* [What needs to be done]:
Starting at the line that holds "Pd 0 0.6517 0.6517" and stopping at the line that holds "One run is the wall time to compute the 11-atom", restate the records below word for word, with both of those lines included.

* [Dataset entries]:
Crystal record: Pd3Cd7 (Im-3m)

This crystal was derived from Pd3Ga7 (Im-3m) by replacing Ga by Cd.

The geometry is from r2SCAN (VASP, 450 eV cutoff) under symmetry constraints. Values from PBEsol (VASP) and the machine-learned potential PET-OMat-S follow a separate relaxation.

Computing times, on virtual CPUs of a shared Intel Xeon server
Method | k-points | One run
r2SCAN (VASP) | 6×6×6 | not given
r2SCAN (GPAW) | 6×6×6 | 9.6 min on 8 CPUs
PBEsol (VASP) | 6×6×6 | not given
LAK (VASP) | 6×6×6 | not given
PET-OMat-S | n/a | under 1 s on 1 CPU
One run is the wall time to compute the 20-atom cell from scratch, at fixed geometry with those k-points, plus any analysis of its bands, orbitals and charges, which differs between methods.

A machine-learned potential finds that this structure, once disturbed, distorts and gains at least 51 meV per atom. The density of states is a broadened average over interpolated bands, and can be 20% or more from the value at the Fermi level itself.

The crystal is cubic (Im-3m). Its primitive cell in fractional coordinates:
a, b, c = 8.174, 8.174, 8.174 Å; α, β, γ = 109.47°, 109.47°, 109.47°
Cd 0.75 0.25 0.5
Cd 0.75 0.5 0.25
Cd 0.5 0.25 0.75
Cd 0.25 0.5 0.75
Cd 0.25 0.75 0.5
Cd 0.5 0.75 0.25
Cd 0 0 0.3208
Cd 0 0.3208 0
Cd 0.3208 0 0
Cd 0.6792 0.6792 0.6792
Cd 0 0 0.6792
Cd 0 0.6792 0
Cd 0.6792 0 0
Cd 0.3208 0.3208 0.3208
Pd 0.6517 0.6517 0
Pd 0.3483 0 0.3483
Pd 0 0.3483 0.3483
Pd 0.3483 0.3483 0
Pd 0.6517 0 0.6517
Pd 0 0.6517 0.6517

Property | r2SCAN | PBEsol | PET-OMat-S
Formation energy (eV/atom) | −0.204 | −0.155 | −0.202
Volume per atom (Å³) | 21.02 | 20.40 | 21.82
Bulk modulus (GPa) | n/a | n/a | 61
Density of states within 0.4 eV of E_F (states/eV per atom) | 0.37 | 0.38 | n/a

It has no band gap in r2SCAN.

At 0 K, PET-OMat-S finds it unstable, with imaginary vibration at the zone centre (down to 29i cm⁻¹).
Eu3Pt4In4 (I-43m)

Eu3Pt4In4 was built from Eu3Ni4In4 (I-43m; itself made from Eu3Ni4Ga4 by substitution) by replacing Ni by Pt.

Method
We optimised the atoms and lattice with plane-wave PBEsol in VASP, keeping the symmetry. We then ran all-electron PBE (FLEUR) on the result. For comparison we relaxed it with the machine-learned potential MACE-MPA-0.

Computing times, on virtual CPUs of a shared server
Method | k-points | One run
PBEsol (VASP) | 6×6×6 | 8.1 min on 16 CPUs
MACE-MPA-0 | n/a | under 1 s on 1 CPU
One run is the wall time to compute the 11-atom cell from scratch, at fixed geometry with those k-points, plus any analysis of its bands, orbitals and charges, which differs between methods.

The density of states is a broadened average over interpolated bands, and can be 20% or more from the value at the Fermi level itself. The orbitals' densities at the program's own Fermi level add up to more than the PBEsol density of states. Two such values in three are over 10% too low, and some by half. PBEsol: Without U the 4f levels lie too near the Fermi level. PBE: The open 4f shell is treated as ordinary bands, which puts it at or too near the Fermi level, so gaps aren't realistic. The spins were started parallel, and another order may lie lower. A review of the runs doubts the density of states, as the average over energy may be centred away from the program's own Fermi level.

Structure
Cubic, I-43m (No. 217), with a = 8.098 Å
Pt 8c (0.124, 0.124, 0.876)
In 8c (0.196, 0.196, 0.196)
Eu 6b (0, 0, 1/2)

Stability
At 0 K, MACE-MPA-0 finds it unstable, with imaginary vibration at the zone centre (down to 25i cm⁻¹).

Properties
Property | PBEsol | MACE-MPA-0 | PBE
Formation energy (eV/atom) | −0.627 | −0.656 | n/a
Spin moment per atom (μB) | 1.89 | n/a | 1.90
Volume per atom (Å³) | 24.14 | 25.55 | n/a
Density of states within 0.4 eV of E_F (states/eV per atom) | 1.27 | n/a | 1.15

It has no band gap in PBEsol.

Computed properties of PtSe4 (P21/c)

The starting structure is a calculated one from the Alexandria database (agm005544912).

Method
r2SCAN+D3(BJ): meta-GGA DFT (our DFT code), gave the structure
rVV10: plane-wave DFT (our DFT code), relaxed for itself
LDA: all-electron DFT (FLEUR), at the r2SCAN+D3(BJ) geometry

Computing times, on virtual CPUs of a shared Intel Xeon server
Method | k-points | One run
r2SCAN+D3(BJ) (our DFT code) | 5×6×5 | 3.6 min on 2 CPUs
r2SCAN+D3(BJ) (VASP) | 5×6×5 | not given
rVV10 (our DFT code) | 5×6×5 | 3 min on 2 CPUs
LDA (FLEUR) | 5×6×5 | not given
r2SCAN+D3(BJ)+SOC (our DFT code) | 5×6×5 | 6.1 min on 4 CPUs
TM (VASP) | 5×6×5 | not given
HSE06+D3(BJ) (our DFT code) | 5×6×5 | 4 min on 8 CPUs
One run is the wall time to compute the 10-atom cell from scratch, at fixed geometry with those k-points, plus any analysis of its bands, orbitals and charges, which differs between methods.

The density of states is a broadened average over interpolated bands, and can be 20% or more from the value at the Fermi level itself.

Properties
Formation energy (eV/atom): r2SCAN+D3(BJ) gives −0.200, rVV10 gives −0.141
Volume per atom (Å³): r2SCAN+D3(BJ) gives 22.68, rVV10 gives 23.72
Bulk modulus (GPa): rVV10 gives 38
Density of states at E_F (states/eV per atom): r2SCAN+D3(BJ) gives 0.26, rVV10 gives 0.32, LDA gives 0.34
Shear modulus (GPa): rVV10 gives 16
Highest phonon at Γ (cm⁻¹): rVV10 gives 224

It has no band gap in r2SCAN+D3(BJ), and the states at the Fermi level are mainly Se p and Pt d.

Stability
At 0 K, rVV10 finds no imaginary vibration at the zone centre.

Structure
The crystal is monoclinic (P21/c). Its primitive cell in extended XYZ format, in Å:
10
Lattice="6.6251 0 0.0773 0 4.9717 0 -0.2992 0 6.8829" pbc="T T T"
Se 1.246 0.963 1.955
Se 5.08 4.009 5.005
Se 5.23 3.449 1.564
Se 1.096 1.523 5.396
Se 1.61 3.365 6.775
Se 4.716 1.606 0.185
Se 4.566 0.879 3.626
Se 1.76 4.092 3.334
Pt 0 0 0
Pt -0.15 2.486 3.441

Crystal record: Zn4Te3Se (Amm2)

This crystal was derived from Zn4S3Se (Amm2; itself made from ZnS by substitution) by replacing S by Te.

How was it computed?
We optimised the atoms and lattice with plane-wave PBEsol in VASP, keeping the symmetry. We then ran r2SCAN (GPAW) on the result. For comparison we relaxed it with the machine-learned potential PET-OMAD-S.

Computing times, on virtual CPUs of a shared server
Method | k-points | One run
PBEsol (VASP) | 7×4×4 | not given
r2SCAN (GPAW) | 7×4×4 | 6.7 min on 4 CPUs
PET-OMAD-S | n/a | under 1 s on 1 CPU
One run is the wall time to compute the 8-atom cell from scratch, at fixed geometry with those k-points, plus any analysis of its bands, orbitals and charges, which differs between methods.

Spin-orbit coupling is left out of the properties listed below, though the crystal holds Te.

Where are the atoms?
The crystal is orthorhombic (Amm2). Its primitive cell in JSON:
{"lattice_angstrom": [[4.2207, 0.0, 0.0], [0.0, 4.2189, 5.9593], [0.0, -4.2189, 5.9593]], "species": ["Te", "Te", "Te", "Zn", "Zn", "Zn", "Zn", "Se"], "fractional": [[0.0, 0.8759, 0.3743], [0.5, 0.3739, 0.3739], [0.0, 0.3743, 0.8759], [0.0, 0.991, 0.991], [0.5, 0.5156, 0.9934], [0.0, 0.5002, 0.5002], [0.5, 0.9934, 0.5156], [0.5, 0.8757, 0.8757]]}

What does the calculation predict?
Band gap (eV): PBEsol gives 0.69, r2SCAN gives 1.26
Formation energy (eV/atom): PBEsol gives −0.448, PET-OMAD-S gives −0.453
Volume per atom (Å³): PBEsol gives 26.53, PET-OMAD-S gives 26.58
Bulk modulus (GPa): PBEsol gives 53, PET-OMAD-S gives 51

In PBEsol the gap is direct; the valence edge is mainly Te p. Local-orbital LDA in the program SIESTA disagrees on the formation energy, giving −0.308 eV/atom.

What is known of its stability?
At 0 K, PBEsol finds no imaginary vibration at the zone centre.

Crystal record: Ba3HfTi2O9 (Cm)

The starting structure is that of BaTiO3 (P4mm), with 1/3 of the Ti replaced by Hf in one ordered arrangement.

How was it computed?
We optimised the atoms and lattice with plane-wave PBEsol in VASP, keeping the symmetry. For comparison we relaxed it with the machine-learned potential MACE-MPA-0.

Computing times, on virtual CPUs of a shared server
Method | k-points | One run
PBEsol (VASP) | 5×5×3 | 5.5 min on 1 CPU
MACE-MPA-0 | n/a | under 1 s on 1 CPU
One run is the wall time to compute the 15-atom cell from scratch, at fixed geometry with those k-points, plus any analysis of its bands, orbitals and charges, which differs between methods.

Where are the atoms?
The crystal is monoclinic (Cm). Its primitive cell in POSCAR format:
Ba3HfTi2O9
1.0
-2.865 -4.9473 -0.0002
-5.717 0.0002 -0.0002
0.0091 0.0052 -7.0033
O Ti Ba Hf
9 2 3 1
Direct
0.6471 0.1425 0.8587
0.8152 0.3021 0.185
0.8146 0.8146 0.1854
0.3021 0.8152 0.185
0.4736 0.9858 0.5296
0.4733 0.4733 0.5301
0.9858 0.4736 0.5296
0.1425 0.6471 0.8587
0.1471 0.1471 0.8548
0.9709 0.9709 0.0209
0.3049 0.3049 0.6933
0.308 0.308 0.1856
0.9748 0.9748 0.5288
0.6403 0.6403 0.8573
0.64 0.64 0.3572

Hf has 6 O at 2.05 to 2.11 Å; Ti has 6 O at 1.93 to 2.10 Å.

What does the calculation predict?
Property | PBEsol | MACE-MPA-0
Band gap (eV) | 2.15 | n/a
Formation energy (eV/atom) | −3.305 | −3.321
Volume per atom (Å³) | 13.21 | 13.85
Bulk modulus (GPa) | n/a | 104
Harmonic-mean electron mass (m_e) | 0.651 | n/a

In PBEsol the gap is indirect; the valence edge is mainly O p; the conduction edge is mainly Ti d.

What is known of its stability?
At 0 K, MACE-MPA-0 finds no imaginary vibration in a supercell of 60 atoms.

Computed properties of Mg8PbSi3 (Pm-3m)

This crystal was derived from Mg2Pb (Fm-3m) by replacing 75% of the Pb by Si in an ordered pattern.

The geometry is from PBEsol (VASP, 450 eV cutoff) under symmetry constraints.

Computing times, on virtual CPUs of a shared Intel Xeon server
Method | k-points | One run
PBEsol (VASP) | 4×4×4 | 60 s on 1 CPU
One run is the wall time to compute the 12-atom cell from scratch, at fixed geometry with those k-points, plus any analysis of its bands, orbitals and charges, which differs between methods.

The thermal expansion is from quasi-harmonic theory to first order, for the perfect crystal. Against 85 measured crystals, PBEsol's mean coefficient was typically 8% off in insulators and 12% in metals, mostly too low, and one time in ten a quarter off or more. The phonons were computed in supercells, with k-meshes of their own. The heat capacity is that of harmonic phonons and any free electrons at the static lattice, with the work of expansion. Against 97 measured crystals, PBEsol's heat capacity was typically 1.5% off, and one time in ten 5% or more.

data_Mg8PbSi3
_symmetry_space_group_name_H-M 'Pm-3m'
_symmetry_Int_Tables_number 221
_cell_length_a 6.447
_cell_length_b 6.447
_cell_length_c 6.447
_cell_angle_alpha 90
_cell_angle_beta 90
_cell_angle_gamma 90
loop_
_atom_site_label
_atom_site_fract_x
_atom_site_fract_y
_atom_site_fract_z
Mg1 0.2438 0.2438 0.2438
Si1 0 0 0.5
Pb1 0.5 0.5 0.5

At 0 K, PBEsol finds no imaginary vibration at the zone centre. Its PBEsol energy of mixing from Mg2Pb and Mg2Si in the Fm-3m structure is +19 meV/atom.

Method | Formation energy (eV/atom) | Volume per atom (Å³) | Mean linear thermal expansion coefficient at 300 K (10⁻⁶/K) | Heat capacity at constant pressure at 300 K (J/(K·mol of atoms))
PBEsol | −0.122 | 22.33 | 15.0 | 23.3

It has no band gap in PBEsol.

* [Exercise solution]:
Pd 0 0.6517 0.6517

Property | r2SCAN | PBEsol | PET-OMat-S
Formation energy (eV/atom) | −0.204 | −0.155 | −0.202
Volume per atom (Å³) | 21.02 | 20.40 | 21.82
Bulk modulus (GPa) | n/a | n/a | 61
Density of states within 0.4 eV of E_F (states/eV per atom) | 0.37 | 0.38 | n/a

It has no band gap in r2SCAN.

At 0 K, PET-OMat-S finds it unstable, with imaginary vibration at the zone centre (down to 29i cm⁻¹).
Eu3Pt4In4 (I-43m)

Eu3Pt4In4 was built from Eu3Ni4In4 (I-43m; itself made from Eu3Ni4Ga4 by substitution) by replacing Ni by Pt.

Method
We optimised the atoms and lattice with plane-wave PBEsol in VASP, keeping the symmetry. We then ran all-electron PBE (FLEUR) on the result. For comparison we relaxed it with the machine-learned potential MACE-MPA-0.

Computing times, on virtual CPUs of a shared server
Method | k-points | One run
PBEsol (VASP) | 6×6×6 | 8.1 min on 16 CPUs
MACE-MPA-0 | n/a | under 1 s on 1 CPU
One run is the wall time to compute the 11-atom cell from scratch, at fixed geometry with those k-points, plus any analysis of its bands, orbitals and charges, which differs between methods.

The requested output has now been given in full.